When dealing with differential equations, the integrating factor is an essential tool to simplify and solve them, especially when they are not easily separable. In this exercise, we identified the integrating factor by examining the form of the differential equation. The goal is to convert the differential equation into an exact equation, which is easier to solve.

You start by comparing the derived form \[\frac{(N_{x} - M_{y})}{M} = -\frac{3}{y}\]with a general expression to find the integrating factor. This results in the following integral:\[ e^{-3} \int \frac{dy}{y}\]which simplifies to \[\frac{1}{y^3}\].

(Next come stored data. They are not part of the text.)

A fitted model's guesses for materials that may not exist (not first-principles results):

ML-r2SCAN with HSE06 band edges predicts that LaPd3 on GaN(000-1) (remark: this method failed a lab check) has a barrier height Φ_Bn of 1.7 eV. ML-r2SCAN+rVV10 gives the triclinic Sn2SeS3 (110) surface (P-1, #2) an ionization potential (IP) of 6.4 eV. ML-HSE06 with spin-orbit coupling where it matters, averaged at 300 K, over all directions predicts that monoclinic SrBeGa4Te4S4 (P2_1/c, #14) has an average effective mass of holes with the HSE06 hybrid functional of 0.9 mₑ. ML-r2SCAN+rVV10 with HSE06 band edges predicts that a cubic HfO2 (111)/cubic In2O3 (100) heterostructure has a band offset VBM(HfO2) − VBM(In2O3) of -0.2 eV.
Estimates, from a fitted model

ML-estimated ΔH_f [eV/atom]
V3CoO9 is -2.15
SiAg2S3 is -0.49
Mn2SiO6 is -2.22
MnGa6 is -0.10
Ce2N6O19 [Pnma] is -0.97
HfFe2Ni7 is -0.26
Al3Fe5 is -0.23
Al76Ni24 is -0.40
VO4 is -1.52
TbPtNO6 is -1.47
Ga2Si3N6 is -1.05
Pr2PbO5 is -2.73
NbMn is -0.14
Gd3CoSi2 [Pnma] is -0.72
La5Sn3 is -0.79
BaNa2O2 [Immm] is -2.07
Ti0.99V0.01H1.5 is -0.45
TiCe is -0.04
SrBr2(K2O)2 is -1.99
Sn0.98Ge0.02O is -1.47
InSCl7 is -0.68
Li13Co2Cl17 is -1.88
HfAl1.2Zn1.8 is -0.43
Y3HfAlSe2O14 is -2.82
Li6CuO4 is -1.86
ILaSe [P3m1] is -2.05
Sb1.9As0.1O3 is -1.45
Na3MoN3 is -0.47
FeHS2 is -0.41
SiHg2S4 is -0.50
ClEu3O4 is -3.31
cesium tetrafluoroberyllate (Cs2BeF4) is -3.32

Using this integrating factor transforms the equation so that it becomes exact, making further steps straightforward. This method is particularly useful when direct integration of the original equation seems challenging or impossible.

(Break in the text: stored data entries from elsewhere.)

crystal  functional  remark  unrelaxed work of adhesion [J m⁻²]
crystalline Ag3Cu/amorphous HfO2 gate stack  ML-r2SCAN  a learned potential made the glass  0.6
crystalline NbAlC2/amorphous HfO2 gate stack  ML-r2SCAN  a learned potential made the glass  2.7
AlCu/amorphous HfSiO4 gate stack  ML-r2SCAN  a learned potential made the glass  1.0
crystalline NiOs on amorphous HfO2  ML-r2SCAN  a learned potential made the glass  1.7
largely disordered Ni3Hf/amorphous ZrO2 gate stack  ML-r2SCAN  a learned potential made the glass  3.8
largely disordered RhTi on amorphous Al2O3  ML-r2SCAN  a learned potential made the glass  3.7
AuSi3/amorphous HfO2 gate stack, interfacial oxygen 4.5 nm⁻²  ML-r2SCAN  a learned potential made the glass  3.1
Y3Au on amorphous Al2O3  ML-r2SCAN  a learned potential made the glass  3.7
crystalline Zr3HfC4/amorphous Al2O3 gate stack  ML-r2SCAN  a learned potential made the glass  1.6
crystalline TlTi/amorphous ZrO2 gate stack  ML-r2SCAN  a learned potential made the glass  2.4
largely disordered LaRh on amorphous ZrO2 with 7 O/nm² between them  ML-r2SCAN  a learned potential made the glass  3.7
largely disordered Tl3Al on amorphous Al2O3 with 7 O/nm² between them  ML-r2SCAN  a learned potential made the glass  2.8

Partial derivatives play a critical role in exact differential equations. They help check whether a differential equation is exact by balancing the mixed derivatives of the potential function. An exact differential equation has partial derivatives that satisfy a particular condition.

In this exercise, we defined functions \(M\) and \(N\) as:

• \(M = \frac{y^2 + xy^3}{y^3} = \frac{1}{y} + x\)
• \(N = \frac{5y^2 - xy + y^3 \sin y}{y^3} = \frac{5}{y} - \frac{x}{y^2} + \sin y\)

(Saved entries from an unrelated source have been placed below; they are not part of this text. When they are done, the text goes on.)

Formula & Symmetry & Case & Theory & Remark & Result \\
\hline
MgCd2S3 & Cmc21 & Pr on Mg's site, in the growth that favours it most & ML-r2SCAN+rVV10 with HSE06 band edges & further charges may be stable & midgap formation energy 0.58 eV \\
monoclinic C₆H₅ON₂Cl & P2₁/c, #14 & B_C center & an ML model of the study of a defect (r2SCAN+rVV10, against HSE06's band edges) & further charges may be stable & defect formation energy E_f (EF at midgap, most favorable chemical potentials) 2.61 eV \\
ZnBe3Se4 & P-43m & N on Se's site, in the growth that favours it most & ML-r2SCAN with HSE06 band edges & further charges may be stable & midgap formation energy 1.31 eV \\
Sr2PN3 & Cmcm & N vacancy & an ML model of the study of a defect (r2SCAN, against HSE06's band edges) & further charges may be stable & defect formation energy E_f (EF at midgap, most favorable chemical potentials) 0.90 eV \\
tetragonal CdMgK₂As₂ & P4̄m2, #115 & Cdᵢ center, optimal growth conditions for forming the defect & ML-r2SCAN+rVV10 with HSE06 band edges & further charges may be stable & midgap formation energy 1.99 eV \\
CaGe2O5 & P-1 & interstitial H, in the growth that favours it most & ML-r2SCAN with HSE06 band edges & further charges may be stable & midgap formation energy 0.30 eV \\
trigonal AlSiSe₃ & P3̄1m, #162 & Sb_Se center, optimal growth conditions for forming the defect & ML-r2SCAN+rVV10 with HSE06 band edges & further charges may be stable & midgap formation energy 1.68 eV \\
rhombohedral PdZnF₆ & R3̄, #148 & O_F center, optimal growth conditions for forming the defect & ML-r2SCAN with HSE06 band edges & further charges may be stable & midgap formation energy 2.36 eV \\
tetragonal B₇RhSe₃ & I4̄2d, #122 & V_Se center, optimal growth conditions for forming the defect & ML-r2SCAN with HSE06 band edges & further charges may be stable & midgap formation energy 3.36 eV \\
orthorhombic barium nitridoborate & Pnnm, #58 & Si_B center, optimal growth conditions for forming the defect & ML-r2SCAN with HSE06 band edges & further charges may be stable & midgap formation energy 2.06 eV \\
Th2Se5 & Pbcn & Br on Se's site, in the growth that favours it most & ML-r2SCAN with HSE06 band edges & further charges may be stable & midgap formation energy 1.00 eV \\
orthorhombic MgCa₃O₄ & Cmmm, #65 & Li_Mg center, optimal growth conditions for forming the defect & ML-r2SCAN with HSE06 band edges & further charges may be stable & midgap formation energy -0.87 eV \\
Output of a DFT surrogate for real and hypothetical materials

trigonal Y2Ti3C2O4 (space group P-3m1, trigonal) by ML-r2SCAN => estimated E_gap 0.00 eV
tetragonal Zn2SnAs2S (space group I-4m2, tetragonal), temperature: 300 by ML-r2SCAN => directionally averaged lattice thermal conductivity κ_l at 300 K for a monoisotopic composition (Peierls–Boltzmann equation, r2SCAN) 15.7 W/(m·K)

To check for exactness, we compare their partial derivatives:

• \(M_y = - \frac{1}{y^2}\)
• \(N_x = - \frac{1}{y^2}\)

Since \(M_y = N_x\), the equation is exact. This confirms the integrability condition and allows us to find the potential function, \(f(x, y)\). Always ensure the partial derivatives are equal to verify exactness, making the calculation of a general solution possible.

Finding the general solution is the ultimate goal of solving differential equations, as it provides all possible solutions based on different initial conditions. The steps to achieve this involve both integration and pattern recognition.

Starting with the equation \(f_x = M\), you integrate with respect to \(x\) to find:\[f(x, y) = \frac{x}{y} + \frac{1}{2}x^2 + h(y)\]Identifying \(h(y)\) involves integrating the remaining part calculated from \(N - f_x\), which gives:

• \(h'(y) = 5/y + \sin y\)
• Integrating yields: \(h(y) = 5 \ln |y| - \cos y\)

Thus, the general solution becomes:\[\frac{x}{y} + \frac{1}{2}x^2 + 5 \ln |y| - \cos y = c\]where \(c\) is an arbitrary constant. This solution encompasses all particular solutions of the differential equation by varying \(c\), providing a complete set of solutions applicable to a range of boundary conditions.